Andhra Pradesh to Consider Microfinance Bill on Tuesday
Hyderabad, India , December, 10 2010 -
The Andhra Pradesh government will on Tuesday consider legislation to regulate the microfinance sector by ratifying an earlier ordinance that has curbed operations of the lenders to the poor, state officials told Reuters.
The Andhra Pradesh ordinance took effect in October, while the state assembly was not in session, in response to complaints over high interest rates, aggressive loan recovery practices and overextended borrowers.
The ordinance has severely curtailed the activities of microfinance lenders in the state, which had been their largest single market in India.
Since the passage of the ordinance, skittish banks and investors have pulled back lending to the sector, hampering the operations of microfinance lenders in the country.
The industry, which makes loans averaging about $140, mostly to women, has about $4.6 billion of loans outstanding in India and had been growing quickly until the Andhra Pradesh crackdown in October.

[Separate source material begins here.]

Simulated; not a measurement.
{"formula": "PrBS3", "space_group": "Pna2_1", "property": "electric field gradients and quadrupole couplings", "method": {"name": "r²SCAN", "program": "our DFT code", "known_error": "In our tests on 74 crystals, 83 quadrupole couplings of various elements lay typically 10% from the measured ones, and within 25% four times in five, though small ones can be far off."}, "notes": ["The gradients are for atoms at rest. Vzz is the tensor's principal value of largest size. A coupling is the size of eQVzz/h, for the isotope's tabulated quadrupole moment Q (Stone, IAEA, INDC(NDS)-0833, 2021). A site's number counts its element's sites in the structure's order.", "Any hyperfine field from the 4f moments of Pr is left out.", "The remaining notes are on the crystal's structure and ground state.", "Pr is calculated as trivalent, with its 4f electrons held in the core, so their moment and levels are left out. Its PAW file is pslibrary's, regenerated with an added f projector that was set by agreement with VASP.", "The gap in r²SCAN is usually too narrow, but the 4f levels that are left out, above all Pr's and Tb's, can really lie inside a wide gap, and make the real one narrower still."], "caution": "Some of these results are doubtful; see the notes after them.", "values": {"sites": {"Pr": {"Vzz_1e21_V_per_m2": null}, "B": {"Vzz_1e21_V_per_m2": 2.51, "asymmetry": 0.09, "Vzz_axis": "at 86° to its shortest bond (to S)", "isotope": "11B", "quadrupole_coupling_size_MHz": 2.47, "highest_NQR_line_MHz": 1.23}, "S1": {"Vzz_1e21_V_per_m2": -8.04, "asymmetry": 0.81, "isotope": "33S", "quadrupole_coupling_size_MHz": 13.5, "highest_NQR_line_MHz": 7.45}, "S2": {"Vzz_1e21_V_per_m2": 7.35, "asymmetry": 0.77, "isotope": "33S", "quadrupole_coupling_size_MHz": 12.3, "highest_NQR_line_MHz": 6.74}, "S3": {"Vzz_1e21_V_per_m2": 6.57, "asymmetry": 0.47, "isotope": "33S", "quadrupole_coupling_size_MHz": 11.0, "highest_NQR_line_MHz": 5.71}}}, "structure": {"cell": {"a": 7.676, "b": 6.034, "c": 8.99}, "sites": [["Pr", "4a", 0.1144, 0.0713, 0], ["B", "4a", 0.146, 0.5963, 0.1715], ["S", "4a", -0.0017, 0.4039, 0.5133], ["S", "4a", 0.1725, 0.8348, 0.2937], ["S", "4a", 0.2041, 0.8665, 0.7022]], "relaxed_in": "r²SCAN", "starting_structure": "a measured one from the Crystallography Open Database"}, "ground_state": {"method": "r²SCAN", "program": "our DFT code", "energy_above_hull_meV_per_atom": 0, "magnetic_order_without_4f_moments": "none"}, "notes_on_the_results": {"notes": ["In 10²¹ V/m², Vzz comes out as +7.89 (asymmetry 0.51) at Pr. That isn't given as a value, since the 4f electrons are frozen as a round shell, which leaves out their own gradient.", "Among the atoms of B, Vzz lies along 4 different directions.", "By Löwdin's projections, B's p orbital along the axis of Vzz holds 0.60 electrons, and the two across it 0.84 each on average. These counts move charge from anions to cations, so they compare only between sites with like neighbours, and to about 0.03 electron. In our tests such counts followed large changes of a gradient, but not always those of about 10%.", "Where the asymmetry is near 1, Vzz's sign and axis say little."]}, "run_times": {"this_property": ["Our DFT code, r²SCAN single point with electric field gradients (20 atoms, 96 k-points): 20 s on 4 vCPUs (AMD EPYC).", "Our DFT code, r²SCAN single point (20 atoms, 96 k-points): 30 s on 4 vCPUs (AMD EPYC).", "Together these used 3.3 vCPU-minutes."]}}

"If the bill is tabled without any amendment it will make it difficult for microfinance institutions to operate in Andhra Pradesh," Vijay Mahajan, president of the Microfinance Institutions Network, or MFIN, an industry association, said in a statement.
Mahajan also called on lawmakers to speak to and seek advice from stakeholders before passing the bill.
Shares in SKS Microfinance(SKSM.BO), the country's only listed microfinance lender, have fallen by more than half since a late September peak. The company had gone public in a popular $358 million initial public offering in August.
The bill, which will be taken up for debate in the state assembly on Tuesday, does not incorporate any changes suggested by microfinance institutions, according to state government officials.
Collection rates in Andhra Pradesh have fallen to 20 percent from 95 percent since the ordinance took effect, Mahajan said.
MFIN counts about 50 for-profit microlenders among its members, which account for more than 85 percent of the microfinance market in India.
Meanwhile, microfinance companies, banks and investors are awaiting the recommendations of a Reserve Bank of India subcommittee, formed in late October in response to the ordinance. The panel is expected to submit its recommendations by mid-January.
The central bank has said it views microfinance as a key part of its drive for financial inclusion, and does not intend to cap interest rates in the industry, which can exceed 30 percent.